A project manager in Arlington, Texas develops passion for sustainable mobility through her experiences with on-demand transit.

Via Transportation •

These days, Chinaemere is a sponge for all things electric transit and infrastructure: she follows developments in battery technology, knows how transit providers manage charging for EVs, and can explain the ins and outs of the hybrid and electric vehicles available on the market. Currently a project manager at a web development firm, and with a strong STEM educational background, Chinaemere is looking to break into the sustainable transit and clean energy industries — a career move that is all the more notable in light of the transit environment in which she grew up.

“Arlington was a transit desert,” Chinaemere explains of her hometown. “But seeing the potential as to what it can be in the future makes me really happy.”

When Via Arlington launched in late 2017, Arlington became the largest U.S. city to rely on microtransit alone for its transit network. As the service grew to serve the whole city — and introduced hybrid and electric autonomous vehicles into the mix — the benefits to residents became obvious to Chinaemere, and inspired her to learn more about the systems delivering sustainable, affordable mobility to her Texas hometown. 
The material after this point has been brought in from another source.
According to HSE06, Ba-site Eu in BaFeO3 (Pm-3m) (1/7 substitution) (remark: doubtful: it includes the strain energy of another functional's geometry) has an energy of substitution of -1.84 eV. At the PBEsol level, N8Nb3TiZr3 (R-3m) shows a mean density of states in a window of roughly ±0.4 eV centred on EF of 0.361 states/eV per atom. According to PBEsol, Ge-site In (3-fold site) in Ge3Hf2N8Si (Cm) (1/6 substitution) (remark: doubtful: the moment doesn't fit the electron count, so bands are partly filled on this k-mesh) has a total spin magnetic moment of the cell of 0.521 μ_B and a highest spin moment of any atom of 0.052 μ_B. According to r2SCAN, Mo has a lattice parameter along the a axis of 3.155 angstrom, a density of 10.15 g cm⁻³, a mean nearest-neighbour (NN) spacing of 2.732 angstrom and an average bond length from Mo to its 8 closest atoms of 2.732 angstrom. Experiment gives it a = 3.147 Å (bcc, 298 K) and a density of 10.2 g/cm³ (bcc, 298 K). At the HSE06 level, FeOsP2 (Pmc2_1) shows a ΔEf of -0.26 eV/atom. According to r2SCAN-L, MnO6Sr2Zr (Fm-3m) (remark: not the ground state) has a calculated maximum gap around the Fermi energy of 1.840 eV and a calculated ε(lowest unoccupied) − ε(highest occupied) of 1.840 eV. At the PBEsol level, a neutral He interstitial defect in FeGaMn2 (P4/mmm) (32-site supercell) shows a mean density of states in a window of roughly ±0.4 eV centred on EF of 0.853 states/eV per atom, a spin polarization ratio near the Fermi energy of 14.04 %, a total spin magnetic moment of the cell of 44.19 μ_B and a highest spin moment of any atom of 1.905 μ_B. At the PBEsol level, the (100) facet of BCoNSc (P4/nmm) (slab thickness = 6.6 Å) shows a γ_surf of 2.63 J/m². At the r2SCAN level, the (010) facet of Ag8Cu (P-1) (slab thickness = 9.7 Å) shows a mean nearest-neighbour (NN) spacing of 2.748 angstrom, a geometric slab thickness excluding atomic radii of 8.805 angstrom and a shortest interatomic contact of 2.665 angstrom. At the HSE06 level, Nb-site Hf (site 2 of 2) in Mo2Nb2P7Ta3 (P3m1) (1/6 substitution) shows a mean density of states in a window of roughly ±0.4 eV centred on EF of 0.251 states/eV per atom. At the PBEsol level, the (10-10) facet of CaGe3V (P6_3/mmc) (slab thickness = 15.9 Å) shows a γ_surf of 1.03 J/m². At the PET-OMat-S (machine-learned potential) level, Mg2Ag2In (P4/mbm) shows a C44 of 32.71 GPa, a Poisson's ratio (Hill) of 0.320, a longitudinal acoustic velocity (polycrystalline average) of 3.704 km s⁻¹, a transverse elastic wave velocity in the polycrystal of 1.907 km s⁻¹ and a Debye temperature from elastic constants of 232.6 K. According to HSE06, the (001) facet of Ca3N3Ta (Cmcm) (slab thickness = 12.7 Å) has a calculated direct gap Eg,dir of 0.751 eV. At the PBEsol level, Sn-site Pt in kesterite Cu2Se4SnZn (I-4) (1/5 substitution) shows an energy of substitution of 1.59 eV. According to HSE06+D3, an ultrathin sheet of HfS6SnZr (R3) (layer count 3) has a calculated E_gap of 1.59 eV. According to r2SCAN, the (11-20) facet of BiF6Rb (R-3) (slab thickness = 7.8 Å) has a valence band maximum below the vacuum level of 10.26 eV.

“Honestly, Via played a role in my interest in sustainable transportation [through] being able to interact and talk with drivers, understand the hybrid vehicles, understand how to charge them, just really getting to pick their brain and learn more about it,” Chinaemere says. And she thinks that the affordability of the service, making it accessible to all, has helped broaden the conversation on sustainability in her community. “Via is opening the door for people who don’t have the financial means,” she says, removing “the barrier to entry” for people interested in sustainable technology.

Chinaemere notes that in addition to inspiring thought and conversation, Via Arlington has had a concrete impact on her ability to get around the city, particularly for short trips when she doesn’t have access to a vehicle. After seeing a neighbor getting into a Via two years ago, Chinaemere started using the service for her commute — an option that has grown more critical as her household was temporarily reduced to one car. Without Via, she estimates that she’d have spent $40-80 per week on private rideshare services during that period.

“Via is expanding transportation access, as another alternative that’s more affordable for people, which ends up giving more people more access to transportation to get around the city,” Chinaemere explains. “I’ll see high school students, moms with their babies,” she adds. “I’m really big on reaching out to underserved communities and getting them access to everything.”